As it turned out, that deal collapsed. Determined opposition by two QAU teachers led to a prolonged, bitter struggle that was played out over 18 months in the public arena between 1996 and 1997. Public interest litigation with pro bono help from the eminent lawyer, Abid Hasan Minto, ultimately succeeded. The court ruled that QAU’s land was a public trust meant solely for future generations of Pakistanis, not convertible to private property. This victory, and the fortuitous dismissal of Bhutto’s government by president Farooq Leghari, put an end to the land grab. Or so it seemed.

But the land grabbers were to return 10 years later — this time surreptitiously. Few on campus were aware of the palace’s construction or that of others around it. The university’s subsequent vice chancellors and registrars had been persuaded — by what means one still does not know — to make no more than a token protest. And so, stealthily but speedily, ground realities changed. Surely, the Israelis are not the only people smart enough to know the value of rapidly constructing settlements on captured lands.

This brings us to today, 2016. A fresh new university administration has discovered to its amazement that it has inherited a campus with large chunks of land eaten away, expanding encroachments, as well as an illegal road under construction to speed up the theft. A pre-existing road that runs through the university now bears a changed signboard reading ‘Bukhari Road’, brazenly identifying the road with the palace owner.

What does the Capital Development Authority — the mighty maker and sometimes muscular enforcer of Islamabad’s zoning laws — have to say to all this? Or the interior minister? The short answer is: not much. Official requests from QAU over the years to verify existing maps and create visible demarcations have been deflected or stonewalled.

Tellingly, so far the CDA has acted on only one matter. For mysterious reasons it stopped construction of QAU’s boundary wall, the erection of which became a legal necessity after the terrorist attack on the Peshawar Army Public School in 2014. Minus this wall, encroachers can continue tampering local land records through easily bribed patwaris. One compares the CDA’s sluggishness on QAU against the alacrity with which it recently tore down the illegal mud and brick houses of Pathan Colony’s impoverished dwellers.

QAU is not the only public university that has lost land to qabza groups and land mafias. Punjab University, Karachi University, and many others have been robbed to different degrees. Still, Islamabad is very special. The price of land here competes with that in the pricey parts of London and New York. But even by Islamabad’s standards, QAU’s land — all 1,702 acres of it — is exceptionally valuable because, as the crow flies, the university is barely two miles away from the city’s centre and heart of Pakistan’s government.

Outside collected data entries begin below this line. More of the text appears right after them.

Computed values

| Crystal | Symmetry | System | Functional | Mean distance to the nearest neighbour [Å] | Distance between the film's outermost nuclei [Å] | Shortest distance between two atoms [Å] |
|---|---|---|---|---|---|---|
| Ti3Nb | Amm2 | (010) surface, 4.7 Å film | r2SCAN | 2.707 | 2.952 | 2.681 |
At the PBE level, WHfC (P3m1) shows a mean density of states in a window of roughly ±0.2 eV centred on E_F of 0.327 states/eV per atom and an average electron speed at the Fermi level of 2.221 10⁵ m/s. At the GFN1-xTB (tight binding) level, SiC (Cm) (+1.6% uniaxial strain along [010]) shows a mean density of states in a window of roughly ±0.2 eV centred on E_F of 0.343 states/eV per atom, a strain energy of 1.178 meV atom⁻¹ and a uniaxial tensile stress (negative in compression) of 1.945 GPa.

N2 over hydroxylated h-La2O3(0001) (hexagonal, 10.0 OH per nm²), molecular adsorbate, areal density 0.83 nm⁻²
functional: r2SCAN+rVV10
remark: one of several forms of this termination; the surface is metastable, as it has a lower form
shortest N(adsorbate)-La(surface) bond length: 3.19 Å
largest-magnitude change in N-N bond length on adsorption (signed): 0.001 Å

Coveted by countless many, this public university’s valuable land has few defenders.

Some highly placed civic officials, while wringing their hands in helplessness, have privately suggested that QAU should create a robust defence force in place of its lightly armed guards. So should public universities, including QAU, buy and learn to operate their own AK-47s, rocket launchers and armoured vehicles? If so, we shall then be walking down Somalia’s path into anarchy and lawlessness.

Consider this delicious irony: Third Avenue, which passes by the Diplomatic Enclave and the Chinese embassy, feeds directly into QAU. Running barely a mile or so behind the buildings of parliament, Supreme Court, and the prime minister’s house, it is a far cry from the 1,500-mile long CPEC corridor protected by 10,000 soldiers. But if rule of law is flagrantly violated under the noses of our leaders, what hope is there for Balochistan?

Pakistan’s leaders must soberly consider the consequences of losing control over the nation’s public lands and its public assets. QAU may be just the tip of the iceberg, but it is an acid test of governance. It is time to demonstrate steely resolve and disprove the notion that Pakistan is a failed state. Mian Nawaz Sharif had opposed the land grab in 1996. His government must now protect the public interest by protecting the land of Pakistan’s premier state university.

The writer teaches physics in Lahore and Islamabad.